After a number of firms struggled last year to get their marketing and information systems into compliance with the EU’s General Data Protection Regulation (GDPR), advisers to U.S. clients will soon be facing similar requirements on the home front. On the heels of the Cambridge Analytica scandal, California enacted the California Consumer Privacy Act of 2018, which becomes effective in less than a year. If the GDPR challenge is any indication, firms are advised to start preparing now to bring their systems and processes up to speed to address California’s GDPR-like requirements.
Starting on January 1, 2020, consumers in California (defined as natural person residents of California) will have additional privacy rights including, among others:
- The right to ask a business what personal information the business collects and why
- The right to ask with whom the business shares or sells such personal information, and to opt out of such sharing or sale (with a prohibition on the business from discriminating against the consumer for exercising this right – subject to certain exceptions such as if there is a price difference related to the value of the data)
- The right to request that the business delete the individual’s personal information from its records (although this is subject to an exception for businesses that are required to maintain the consumer’s personal information for other legal obligations (for example, recordkeeping requirements under the Advisers Act for SEC-registered advisers).
In addition, the definition of “personal information” is given broad scope under the law.

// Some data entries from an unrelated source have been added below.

{"formula": "orthorhombic LiFe₂NbO₆", "sg": "Pbcn", "xc": "HSE06 hybrid DFT", "theoretical band gap [eV]": 3.29}
{"formula": "trigonal Co₃Pd₂O₇", "sg": "P3", "xc": "r2SCAN meta-GGA", "theoretical band gap [eV]": 0.00}
{"formula": "trigonal Ge₂TaSe₄", "sg": "P3̄m1", "xc": "r2SCAN+rVV10", "theoretical band gap [eV]": 0.00}
{"formula": "monoclinic BaNi₂HfO₆", "sg": "Pm", "xc": "r2SCAN+U", "theoretical band gap [eV]": 0.00}
{"formula": "trigonal BaIr₂O₆", "sg": "P3̄1m", "xc": "r2SCAN meta-GGA", "theoretical band gap [eV]": 0.00}
{"formula": "tetragonal Cu₂AuGe", "sg": "P4/mmm", "xc": "r2SCAN meta-GGA", "theoretical band gap [eV]": 0.00}
{"formula": "tetragonal K₂PdH₄", "sg": "I4/mmm", "xc": "HSE06 hybrid DFT", "theoretical band gap [eV]": 3.91}
{"formula": "Ca3La2N4", "sg": "Cmc21", "xc": "r2SCAN meta-GGA", "theoretical band gap [eV]": 1.39}
{"formula": "WAsO4", "sg": "C2/m", "xc": "r2SCAN meta-GGA", "theoretical band gap [eV]": 0.80}
{"formula": "orthorhombic Sc₂Ag₃Sb₃", "sg": "Cmcm", "xc": "r2SCAN+rVV10", "theoretical band gap [eV]": 0.00}
{"formula": "rhombohedral Ti₃Nb₂Mn₅", "sg": "R3̄m", "xc": "r2SCAN meta-GGA", "theoretical band gap [eV]": 0.00}
{"formula": "AlNbMoO7", "sg": "P41", "xc": "r2SCAN+rVV10", "theoretical band gap [eV]": 2.31}
{"formula": "Ba3PdSe4", "sg": "Pmmm", "xc": "HSE06 hybrid DFT", "theoretical band gap [eV]": 0.00}
{"formula": "TaVO4F2", "sg": "P1", "xc": "HSE06 hybrid DFT", "theoretical band gap [eV]": 4.22}
{"formula": "orthorhombic LuSc₃O₆", "sg": "I2₁2₁2₁", "xc": "r2SCAN meta-GGA", "theoretical band gap [eV]": 4.43}
{"formula": "orthorhombic ZrO(CO₃)", "sg": "Pnma", "xc": "r2SCAN+rVV10", "theoretical band gap [eV]": 4.37}
{"formula": "monoclinic AuCrF₇", "sg": "P2₁", "xc": "r2SCAN+U+rVV10", "theoretical band gap [eV]": 0.99}
{"formula": "monoclinic LaTi₃O₆", "sg": "P2₁/c", "xc": "r2SCAN+U", "theoretical band gap [eV]": 1.26}
{"formula": "monoclinic Ni₃GaAs₃", "sg": "Cm", "xc": "r2SCAN+rVV10", "theoretical band gap [eV]": 0.00}
{"formula": "rhombohedral KBiScRuO₆", "sg": "R3", "xc": "HSE06 hybrid DFT", "theoretical band gap [eV]": 1.98}
{"formula": "tetragonal SrLaAl", "sg": "P4̄m2", "xc": "r2SCAN meta-GGA", "theoretical band gap [eV]": 0.00}
{"formula": "orthorhombic Ti₃Cu₃Sb₄", "sg": "Cmcm", "xc": "r2SCAN+rVV10", "theoretical band gap [eV]": 0.00}
{"formula": "trigonal Cu₂MoTe₄", "sg": "P3m1", "case": "non-spin-polarized", "xc": "r2SCAN+rVV10", "theoretical band gap [eV]": 0.00}
{"formula": "orthorhombic Nb₂N₃", "sg": "Pnma", "xc": "HSE06 hybrid DFT", "theoretical band gap [eV]": 0.00}
{"formula": "rhombohedral Al₆B", "sg": "R3̄m", "xc": "r2SCAN meta-GGA", "theoretical band gap [eV]": 0.00}
{"formula": "orthorhombic NiSi₂N₃", "sg": "Cmc2₁", "xc": "r2SCAN meta-GGA", "theoretical band gap [eV]": 0.90}
{"formula": "tetragonal CsCoPdAs₂", "sg": "I4̄m2", "xc": "r2SCAN meta-GGA", "theoretical band gap [eV]": 0.00}
{"formula": "dolomite-type BaTi(BO₃)₂", "xc": "HSE06 hybrid DFT", "theoretical band gap [eV]": 4.24}
{"formula": "cubic Na₇VO₆", "sg": "P2₁3", "xc": "r2SCAN meta-GGA", "theoretical band gap [eV]": 2.35}
{"formula": "Cs2ZnSn", "sg": "P3121", "xc": "HSE06 hybrid DFT", "theoretical band gap [eV]": 0.85}
{"formula": "trigonal AgSbTeSe", "sg": "P3m1", "xc": "r2SCAN+rVV10", "theoretical band gap [eV]": 0.72}
{"formula": "cubic SiO₂", "sg": "Ia3̄d", "experiment": "SiO2 (amorphous, fused silica): band gap 9.0 eV (298 K)", "xc": "r2SCAN0", "theoretical band gap [eV]": 8.71}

Simulation summary

Crystal & Symmetry & Method & Remark & Mixing enthalpy with respect to P$\bar{1}$ HfS$_{2}$Br$_{2}$ and P$\bar{1}$ HfS$_{2}$Cl$_{2}$ [meV per atom] \\
\hline
Hf2S4Br3Cl & P1 & HISS & doubtful: it includes the strain energy of another functional's geometry & 1.716 \\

If your firm collects or maintains personal information about California consumers, we suggest reviewing the law’s requirements and starting preparations to meet its obligations, such as by:
- Making at least two methods available to consumers for submitting information disclosure requests. One of the methods must be a toll-free telephone number, and if the business maintains a website, another method must be via a website address.
- Including on the business website a link titled “Do Not Sell My Personal Information,” which links to a page where the consumer can opt out of such sale. Businesses can satisfy this requirement by maintaining a separate website for California consumers and including the link there and not on the general website.

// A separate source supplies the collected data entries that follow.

First-principles data

## trigonal C2Si (P3m1, No. 156)
GFN1-xTB (tight binding) results
lowest optical phonon at the zone centre (negative if imaginary): 215.5 cm⁻¹

## orthorhombic ZnTi3 (Pmm2, No. 25)
WC results
volume: 15.9 Å³/atom

## tetragonal GeZrO3 (I4/m, No. 87), under 1 GPa
rev-vdW-DF2 results
remark: doubtful
hole mass (harmonic mean over directions): 1.787 m_e

## CaPd2P2 (I4/mmm)
PBEsol results
density of states within about 0.2 eV of the Fermi level: 0.361 states/eV per atom

## hexagonal Sn3Ti5 (P63/mcm, No. 193)
PW91 results
density of states within about 0.4 eV of the Fermi level: 0.969 states/eV per atom

## ReO3-type WO3
PBEsol results
volume: 13.8 Å³/atom
expt.: WO3 (P21/c): volume = 13.22 Å³/atom (diffraction)

## orthorhombic ordered Cd0.25Mg0.75S0.5Se0.5 (Cmm2, No. 35), (001) biaxial strain, ε = +1.5%
HSE06@PBE results
computed smallest direct gap: 3.145 eV

## In5Ga3Se6S2 (P3m1)
HSE06@PBE results
computed smallest direct gap: 1.161 eV

## monoclinic SnIn4Ni5 (Cm, No. 8)
PET-OMat-S (machine-learned potential) results
remark: without LO-TO splitting
top optical phonon: 235 cm-1

## monoclinic MnCdS2 (Cm, No. 8)
PET-OMat-S+D3(BJ) (machine-learned potential) results
bulk modulus: 61 GPa

## W2TeMoO12 (Pmmm), at 3 GPa
PBEsol results
computed smallest direct gap: 0.311 eV

## Sr2HfPbO6 (Fm-3m)
r2SCAN results
energy of formation: -2.79 eV/atom

## trigonal ordered CoNiSi0.5Ge0.5 (P3m1, No. 156)
SevenNet-l3i5 (machine-learned potential) results
lowest optical phonon at the zone centre (negative if imaginary): 110.8 cm⁻¹

## rhombohedral Ge5Si9 (R3m, No. 160)
PBE results
lattice constant a: 3.935 Å
lattice constant c: 67.42 Å
density: 3.394 g/cm³
mean distance to the nearest neighbour: 2.391 Å
shortest distance from Si to its first shell of neighbours: 2.358 Å
longest distance from Si to its first shell of neighbours: 2.430 Å

## BaMnPbSb (Imm2)
MACE-MPA-0 (machine-learned potential) results
remark: without LO-TO splitting
top optical phonon: 163 cm-1

## trigonal Ir2CoSi6 (P-3m1, No. 164), uniaxial strain ∥ [1-100]: -1%
optB86b-vdW results
density of states within about 0.2 eV of the Fermi level: 0.325 states/eV per atom
energy relative to the unstrained cell: 0.580 meV/atom
uniaxial stress, positive in tension: -1.199 GPa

- Being prepared to produce requested information in response to a consumer’s request, and to deliver that information within 45 days of receipt of such request (a one-time extension of another 45 days is permitted if reasonably necessary and notice to the consumer of the extension is provided.

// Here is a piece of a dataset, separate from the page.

First-principles data

* H-covered Si(001)-2×1 with rebonded SB steps, reaction SiH4(g) + H* → SiH3* + H2(g) (exchange with a surface group; the molecule's Si atom gives one of its own H atoms to the leaving group, and takes the surface's) at a surface Si atom that is rebonded to a step, 4.73 nm² cell: ωB97M-V//r²SCAN+rVV10 (remark: not checked against measurements) barrier height referenced to the adsorbed state 2.42 eV, ΔE‡ measured from the infinitely separated reactants 2.16 eV, barrier for the back reaction of the adsorbed products 2.31 eV, overall energy barrier including desorption (largest rise from any state to a later one) 2.42 eV
* α-cristobalite SiO2(101) with 4.9 single silanols per nm², etch step (*CH2)SiF2(CH3) + H2O(g) → *CH3 + SiF2(CH3)(OH)(g) (H2O breaking the last Si-C back bond), 1.63 nm² cell: HSE06-D3(BJ)//r²SCAN+rVV10 with a CCSD(T) cluster correction (remark: r2SCAN+rVV10 missed its lab check on barriers) E_act (adsorbed reactants → TS) 2.53 eV, transition-state energy minus the sum of the isolated reactant energies 1.83 eV, transition-state energy relative to the adsorbed products 2.93 eV
* (2×1)-reconstructed Si0.5Ge0.5(100) with each dimer atom capped by one H, reaction Ge-H* + SiH2Cl2 → Ge-Cl* + SiH3Cl, cell footprint 1.22 nm²: rev-vdW-DF2//r²SCAN+rVV10 (remark: r2SCAN+rVV10 missed its lab check on barriers; one random arrangement of the alloy) surface reaction barrier starting from the adsorbed state 1.18 eV, transition-state level, with the zero of energy at the separated reactants 0.89 eV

The California Consumer Privacy Act of 2018 applies to any business that collects personal information of California consumers and does business in California, and meets at least one of the following criteria:
- Annual gross revenues in excess of $25 million (adjusted January of every odd-numbered year in relation to any increase in the Consumer Price Index)
- Alone or in combination, annually buys, receives (for commercial purposes), sells, or shares the personal information of 50,000 or more consumers, households, or devices, or
- Derives 50% or more of its annual revenues from selling consumer’s personal information.